|Without funding, Asian governments' land reform push 'futile'|
If you want to see whether your government prioritizes land reform, you only have to look at the national budget. It should come as no surprise that governments with poor performance in land reform allot minimal funding to improving people's access to land, said the Asian NGO Coalition for Agrarian Reform and Rural Development (ANGOC) and Land Watch Asia.
"The budget earmarked specifically for agrarian reform is indicative of the degree of importance governments attach to it. Laws and programs that facilitate improving access to and control over land, but without the corresponding funding, are futile," said the two in a report monitoring land reform programs in Asia. "Agrarian reform – or at least enhancing access to land – requires official government allocations for its implementation."

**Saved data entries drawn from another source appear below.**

DFT results

When lithium iridium sulfide (LiIrS2) (P-3m1) is calculated with r²SCAN+D3(BJ), the average volume per atom is 15.5 A^3/atom. We ran DFT-PBEsol on keatite (SiO2) (P43212) (-4.5% strain along [110], no Poisson relaxation) and found that its uniaxial normal stress (compression negative) is -6.126 GPa. When Ga4BP5 (I-4m2) is calculated with GFN1-xTB (tight binding), the incompressibility is 81 GPa. We ran HSEsol on the Y-Os-Au compound Y3Os2Au (P4/mmm) and found that its average volume per atom is 20.2 A^3/atom. We ran DFT-HSE06 on iron aluminum gallium silicide (Fe6AlGaSi4) (P6/mmm) (remark: doubtful) and found that its heat of formation is -0.08 eV atom⁻¹. We ran DFT-r2SCAN on the Fe-Co-Ni compound FeCoNi6 (Cmcm) (+0.5% equibiaxial strain in (010)) and found that its electronic DOS in a window of about ±0.4 eV centered on the Fermi energy is 0.859 states/eV per atom, its spin polarization near the Fermi level is -68.76 %, its maximum atom-resolved spin moment is 3.195 Bohr magnetons, its energy difference ΔE with respect to the unstrained lattice is 0.517 meV atom⁻¹ and its half-trace of the in-plane stress tensor (compression negative) is 1.345 GPa. When manganese iron zirconium germanide (MnFeZrGe2) (I-4m2) is calculated with DFT-r2SCAN, the net magnetic moment μ is 1.01 μ_B/atom. When In6P4AsSb (P3m1) (pressurized to 3 GPa) is calculated with mBEEF, the average volume per atom is 26.4 A^3/atom. When Cs2CAs2 (I4/mmm) is calculated with DFT-r2SCAN, the min. optical phonon freq. at Γ (imag. as negative) is -30.20 cm^-1, the strong-absorption onset (α = 10 μm⁻¹) is 2.046 eV, the reflectance (589 nm) is 26.01 %, the 589 nm refractive index is 2.919, the imaginary refractive index (589 nm) is 0.651 and the 193 nm refractive index is 1.359. Measurements on NpBr3 (P63/m) find a formation enthalpy of -725 kJ/mol, or -1.88 eV/atom (hexagonal, 298 K). We ran DFT-PBEsol on neptunium bromide (NpBr3) (P63/m) and found that its heat of formation is -1.39 eV atom⁻¹. When aluminum gallium nitride (AlGaN2) (P3m1) is calculated with DFT (LDA), the computed band gap Eg is 1.96 eV. When Cr3NiP4 (Cc) is calculated with DFT-r2SCAN, the electronic DOS in a window of about ±0.4 eV centered on the Fermi energy is 0.432 states/eV per atom, the spin polarization near the Fermi level is -19.21 % and the maximum atom-resolved spin moment is 1.969 Bohr magnetons. We ran DFT-r2SCAN on the Ti-Ta-Fe compound TiTa4Fe5 (P4/mmm) (+1.2% equibiaxial strain in (001)) (remark: doubtful) and found that its electronic DOS in a window of about ±0.2 eV centered on the Fermi energy is 0.600 states/eV per atom, its spin polarization near the Fermi level is 59.95 % and its maximum atom-resolved spin moment is 1.527 Bohr magnetons. We ran MACE-MPA-0 (machine-learned potential) on the Ti-Au compound TiAu3 (Pmmn) and found that its heat of formation is -0.33 eV atom⁻¹. We ran AM05 on Pb4ZnSeTe4 (R3m) and found that its harmonic mean of the directional hole effective masses is 0.507 mₑ. When HfSiC2 (P63mc) is calculated with DFT-PBEsol (remark: without LO-TO splitting), the top zone-centre optical mode is 815 cm^-1. We ran MACE-MPA-0 (machine-learned potential) on LaOsAl4 (Pmma) (+1.2% biaxial strain in the (010) plane) and found that its average volume per atom is 19.5 A^3/atom. When hafnium iron silicide (Hf2FeSi) (Cmcm) is calculated with DFT-HSE06, the electronic DOS in a window of about ±0.2 eV centered on the Fermi energy is 0.336 states/eV per atom, the spin polarization near the Fermi level is 6.61 % and the maximum atom-resolved spin moment is 2.028 Bohr magnetons. We ran r²SCAN+D3(BJ) on C12H8N2O4 (P-1) (pressurized to 4 GPa) (remark: doubtful) and found that its harmonic mean of the directional hole effective masses is 4.712 mₑ. We ran DFT-r2SCAN on palladium cadmium oxide (Pd4CdO8) (R-3m) and found that its computed band gap Eg is 0.00 eV. When Mn5Sn6 (Immm) is calculated with PBEsol+DMFT (remark: not the ground state), the largest screened d-shell local moment in the paramagnetic phase is 3.144 Bohr magnetons and the max. instantaneous d moment is 3.361 Bohr magnetons. We ran DFT-r2SCAN on the Ni-Cu-Al compound Ni4CuAl3 (Pmmm) and found that its heat of formation is -0.51 eV atom⁻¹. When sodium indium hafnium fluoride (NaInHfF6) (P312) (+1% equibiaxial strain in (10-10)) is calculated with LC-ωPBE, the computed band gap Eg is 10.60 eV. When magnesium lead tin selenide (Mg2PbSnSe4) (Pmm2) is calculated with DFT (LDA) (remark: doubtful: it includes the strain energy of another functional's geometry), the heat of formation is -0.83 eV atom⁻¹.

DFT results

| Crystal | Symmetry | System | Functional | Remark | Result |
|---|---|---|---|---|---|
| 3R-WSe$_{2}$ | R3m | - | GFN1-xTB (tight binding) | doubtful: it relaxed to a cell whose proportions differ from the given one's by over 8% | elastic tensor component C$_{33}$ 68.62 GPa; elastic tensor component C$_{44}$ 17.98 GPa; Poisson's ratio (Hill) 0.206 |
| Ga3AlN4 | P3m1 | - | GGA-PBE | - | elastic tensor component C$_{33}$ 361.6 GPa; elastic tensor component C$_{44}$ 93.06 GPa; Poisson's ratio (Hill) 0.246; Vickers hardness (empirical model) 16.34 GPa; speed of sound (longitudinal, polycrystalline) 7.799 km s⁻¹; v$_{t}$ (polycrystal) 4.526 km s⁻¹ |
| Be$_{3}$CdS$_{2}$Te$_{2}$ | R3m | lattice parameters set to Be$_{3}$ZnS$_{2}$Te$_{2}$ values | GGA-PBE | - | elastic tensor component C$_{33}$ 158.0 GPa; elastic tensor component C$_{44}$ 27.05 GPa |
| wurtzite AlAs | - | - | PBE+D3(BJ) | - | elastic tensor component C$_{33}$ 150.9 GPa; elastic tensor component C$_{44}$ 31.34 GPa |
[PBEsol] ordered Sn0.2Si0.8C (Imm2): formation energy per atom = -0.02 eV atom⁻¹
[r2SCAN] molybdenum trichloride (MoCl3) (R-3c) (remark: not the ground state): formation energy per atom = -1.13 eV atom⁻¹; vs experiment: MoCl3 (phase not stated): formation enthalpy -387 kJ/mol (298 K)
[LDA] LiMgPtSb (F-43m): formation energy per atom = -0.65 eV atom⁻¹
[PBEsol] Nb1 O6 Sc1 Sr2 (Fm-3m): formation energy per atom = -3.20 eV atom⁻¹
[PBEsol] Al7 Sr2 Zn1 (P-4m2): formation energy per atom = -0.23 eV atom⁻¹
[r2SCAN] ordered HgSe0.25Te0.75 (R-3m): formation energy per atom = -0.06 eV atom⁻¹
[WC] As2 Bi1 Ga1 In3 Sb1 (Cm): formation energy per atom = -0.10 eV atom⁻¹
[PBEsol] Cu1 In1 Ni2 (P4/mmm): formation energy per atom = -0.08 eV atom⁻¹
[RPA@r2SCAN] silver(II) sulfate (AgSO4) (I-4): formation energy per atom = -0.90 eV atom⁻¹
[WC] B2 Co2 Hf1 (I4/mmm): formation energy per atom = -0.74 eV atom⁻¹
[r2SCAN] Be1 Mn3 O6 (R3): formation energy per atom = -2.20 eV atom⁻¹
[PBEsol] Pd2CuAgSn8 (I4/mmm): formation energy per atom = -0.21 eV atom⁻¹
[r2SCAN+rVV10] Hf2 Nb1 S3 Te3 (P3m1): formation energy per atom = -1.19 eV atom⁻¹
[r2SCAN] Au2 Cd1 Ge1 Se2 Te2 (Fmm2): formation energy per atom = -0.17 eV atom⁻¹
[r2SCAN] In1 Ir1 Ru1 Ti1 (F-43m): formation energy per atom = -0.64 eV atom⁻¹
[r2SCAN+SOC] Bi1 F4 In1 (C2/c): formation energy per atom = -2.18 eV atom⁻¹
[BLYP] ordered CsLaS0.5Se1.5 (P3m1) (remark: doubtful: it includes the strain energy of another functional's geometry): formation energy per atom = -1.93 eV atom⁻¹
[rMS-RPBEl] YScPdZn (Amm2) (remark: doubtful: it includes the strain energy of another functional's geometry): formation energy per atom = -0.60 eV atom⁻¹
[MACE-MPA-0 (machine-learned potential)] Al2 Lu1 Mg1 Pt2 (P-3m1): formation energy per atom = -0.98 eV atom⁻¹
[OFR2] Al2 La2 Ni1 Pd3 (P3m1) (remark: doubtful: it includes the strain energy of another functional's geometry): formation energy per atom = -0.77 eV atom⁻¹
[r2SCAN] Cu5 Sb1 Sn1 (P4/mmm): formation energy per atom = 0.12 eV atom⁻¹
[SCAN] Al2 Cu1 Rh1 (Fm-3m): formation energy per atom = -0.80 eV atom⁻¹
[r2SCAN] C5 Pb1 Si4 (I-4m2): formation energy per atom = 0.11 eV atom⁻¹
[BLYP] ordered Cd0.2Hg0.4Zn0.4S (R3m) (remark: doubtful: it includes the strain energy of another functional's geometry): formation energy per atom = -0.41 eV atom⁻¹
[rVV10] Hf1 Ir1 Mg1 Zn1 (F-43m): formation energy per atom = -0.48 eV atom⁻¹
[PET-MAD-S 1.6+D3(BJ) (machine-learned potential)] Rb2K2HgP2 (R-3m): formation energy per atom = -0.49 eV atom⁻¹
[MACE-MPA-0 (machine-learned potential)] Ag1 Pd1 Ti4 (Cmmm): formation energy per atom = -0.25 eV atom⁻¹
[PBEsol] Al4 Nb1 Ti3 (C2): formation energy per atom = -0.32 eV atom⁻¹
[PBEsol] O9 Sr3 Y4 (R3): formation energy per atom = -3.29 eV atom⁻¹
[N12] Au1 Cu1 S1 (Cmcm): formation energy per atom = -0.04 eV atom⁻¹
[PBEsol] Sn1 Ti1 W2 (Ama2): formation energy per atom = -0.02 eV atom⁻¹
[HSE06] yavapaiite-type SrGeP2O8 (C2/m): formation energy per atom = -2.51 eV atom⁻¹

A separate report from Land Watch Asia, a loose coalition of civil society groups pushing for genuine land reform in the region, said inadequate budgets constrain implementation.
According to the group, most governments have shown dismal performances in land reform distribution.
In cited that only about 20% of Bangladesh’s khas or state-owned land has been distributed.
In the Philippines, the remaining balance for land distribution — some 1 million ha — comprises private agricultural lands, which are the most difficult to subject to the agrarian reform program.
And Indonesian civil society groups speak of the non-existence of agrarian reform, and the constant flouting of the 1960 Basic Agrarian Law by other succeeding laws, the report said.
That's why infusing more funding is one of the most frequently made recommendations to push the agrarian reform agenda, according to the ANGOC and Land Watch Asia report.
"Funding is not the be-all and end-all of agrarian reform implementation, but it remains a significant avenue to achieve results in agrarian reform."
In countries like Bangladesh, no budgetary head or line item such as “agrarian reform budget” exists, according to the report. For the first time in the country’s history, the national budget of FY 2010-2011 declared that 5,534 acres (2,250 ha) of khas land will be distributed among 34,452 landless households for the year – but this is not matched by any figure in the budget.
Nepal’s national budget allocates 0.01% to its Ministry of Land Reform and Management, the report noted. Of this, 70% is spent on human resource and administrative expenses. The rest of the budget leaves very limited scope for actual land reform program implementation, the report said. This "goes to show that it is not so much the budgetary figure or allotment that is important, but rather where the money actually goes and how it is spent."
As such, the Land Watch Asia report proposed for the Nepalese government to set aside a budget for comprehensive land reform and agriculture. The report said the Himalayan nation must invest in the program and invest revenues from land taxes in land management, i.e., land productivity. "Efforts to enhance agricultural productivity will only be meaningful following a progressive land reform program."
According to the ANGOC and Land Watch Asia report, the Philippine Partnership for the Development of Human Resources in Rural Areas (PhilDHRRA) had observed that over-releases from the agrarian reform fund were made – coincidentally or not – during election years (2004 and 2007). The Philippine Department of Agrarian Reform’s budget was almost Php20 million in 2010. From 2007 to 2010, more than Php63 million was allotted. Land tenure improvement received the lion’s share - 61% - of the budget for agrarian reform. In contrast, 35% was allocated to support services delivery, and a meager 4% to agrarian justice delivery. Given that the average cost for land acquisition and distribution is Php92,600, and that some 1 million ha await redistribution, the government still needs Php96 billion to complete land acquisition and distribution, the report said.
Findings from budget monitoring in Cambodia showed that an average of mere 0.45% of the annual total budget in 2005-2010 was allotted for the land sector. In absolute terms, the budget for land rose, from nearly $2 million in 2005, to $6.5 million in 2010, though in relative terms the budget for land as percentage of the total national budget has remained fairly constant, the report said.
In Indonesia, some Rp23 billion was allotted for the National Program on Agrarian Reform. According to the Revised State Plan on Revenue and Expenditure Budget, 2010, the total budget for the National Land Agency (BPN) stood at Rp2,951.6 billion. An additional Rp7 billion was allotted, part of which would supposedly fund draft acts and government decree on land issues such as the agrarian reform government regulation for the implementation of Land Reform Plus and socialization government regulation on idle land policing. "The amount allocated to agrarian reform implementation forms a small fraction of BPN’s budget – a manifestation of government’s lack of commitment to agrarian reform," the report said.